Here, ladies and gentlemen, is a screencap of my todo list last Holy Week for my Drupal powered site MomEx (yes I just use notepad. Am very unsophisticated that way):

With little x marks on the side to indicate they.are.now.finished.
Let's go through them in detail, or at least those I can screencap:
Here is the Drupal 'block' on the front page indicating the most recently reviewed schools of the 'School Reviews' feature:

And when you click more you see this page, and it has an RSS feed as well, here (I've used Feedburner to organize all my feeds).
Here are the latest blog comments:

leading to a page here, which has its own rss feed here.
After which is the Events 'block':

Which leads to a page here, with rss feed here. This was the most complicated of all 'content types' to create, necessitating the need to use Dates, which has a lot of options with Drupal, including the ability to showcase them using a very impressive Calendar view. I've opted not to go that option because while Calendar view is really impressive, a list of chronologically ordered events seemed more useful. Nevertheless, I followed this excellent excellent video tutorial to find out how to do it and it works great.
But the most awesomest feature I had been itching to finally get going was RSS for all the 'content types'. Content types is Drupal terminology which can mean anything from a single page to blogs to picture or video galleries and is absolutely and fully user configurable, even to the RSS. I took a crack at it, and voila, I can now access it on my phone:

Above is the 'ticker' feature for SE phones, below is the 'portrait' way of looking at things:

and here's the landscape:

I've listed all the MomEx feeds here.
At this point I'm in Drupal nirvana with Mom Exchange. I've still 2 more things on my todo list with that site, but for the most part I think I've done most of the things I wanna do with it and now I'll sit back and watch it grow - which is basically SOP, imo, re growing websites 101. You put it in the features you want, work till you get everything the way you want done right, then you leave it alone for, oh, 6 months or so to wait for it's community to grow.
Programming websites is not a constant day to day thing. Day to day is the job for the editorial / content creation team. Programming is something you do till you reach a certain point, then leave it once you get there. You only come back if something really needs fixing (which shouldn't happen very often if you've done a good job in the 1st place). Otherwise you'll never end working on it and it becomes tiresome, courting failure. After around 6 months when I want something new done to it, I can approach it with a fresh perspective. Otherwise if I were hammering at it daily I'd go weary of working on it for too long.
Now I am ready to take on the big cheese of all my websites, KE. Drupaling that site is a from - the - ground - up sort of thing, and will take me, say, 3 or so months. But with what I've learned from MomEx I'm far more prepared than ever.
And now a word about the old Drupal vs. Wordpress Issue
At this point it's just Drupal hands down.

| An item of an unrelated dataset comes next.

DFT results

Calculations on the N–vacancy complex (N$_{\mathrm{O}}$–V$_{\mathrm{Al}}$) in corundum (Al$_{2}$O$_{3}$) (charge -3, spin 1/2, about C1 symmetry, nucleus: Al with 1 N at 1.83 Å and 5 O at 1.86 to 1.99 Å, 1.83 Å from the atom with the most spin) with PBEsol on HSE06 geometries yield a ²⁷Al nuclear quadrupole coupling constant (NQCC) of -10.9 MHz and a spin-up minus spin-down electron count in the atom's Voronoi cell of 0.004 electrons. Calculations on a N monovacancy in wurtzite AlN in P6$_{3}$mc, No. 186 (charge 0, spin 1/2, about Cs symmetry, nucleus: Al with 4 N at 1.88 to 1.90 Å, 5.89 Å from the atom with the most spin, mean of 2 alike) with r2SCAN on HSE06 geometries yield a ²⁷Al nuclear quadrupole coupling constant (NQCC) of 1.95 MHz and a spin-up minus spin-down electron count in the atom's Voronoi cell of 0.006 electrons.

Granted, there are two things one needs to know before understanding what I mean. First, is that you have to adopt the 'the right tool for the job' attitude when choosing CMSes, rather than a 'what's more popular' or, heaven forbid 'which is cooler' attitude. Wordpress is an absolutely perfect bells and whistles Blogging Platform that's ready to go, and if blogging is your thing, then WP can do it all for you.
But if you're venturing into other types of content such as videos, forms that will require user input and all sorts of fancy stuff, then Drupal will be your solution. Wordpress can probably be made to do it, but its usually hacky or is otherwise dependent on a plugin developer. With Drupal you can create truly fully modified by yourself content solutions you can tweak to your heart's delight.
And finally, 2nd: Drupal's learning curve is a killer. Let me tell you outright that there were many hair - pulling moments I had to endure before learning what I know. Having said that it's best therefore not to go about Drupal with a deadline on your head, because you would have made life harder for you twice over. I have benefited many times by merely practicing the ritual of 'letting go', by taking a break, watching a little TV or making some coffee, in the middle of a programming problem, before carrying on and tackling it with a clearer mind.
Drupal is HARD SHIT, I'm telling you right now, but as they say, 'What cannot be removed, becomes lighter through patience' (I read that somewhere). In due time you will learn to wield the Force, and a happier more fulfilled web developer you will be (and I'm not even half as capable as the guys in Drupal's chatrooms are, imho).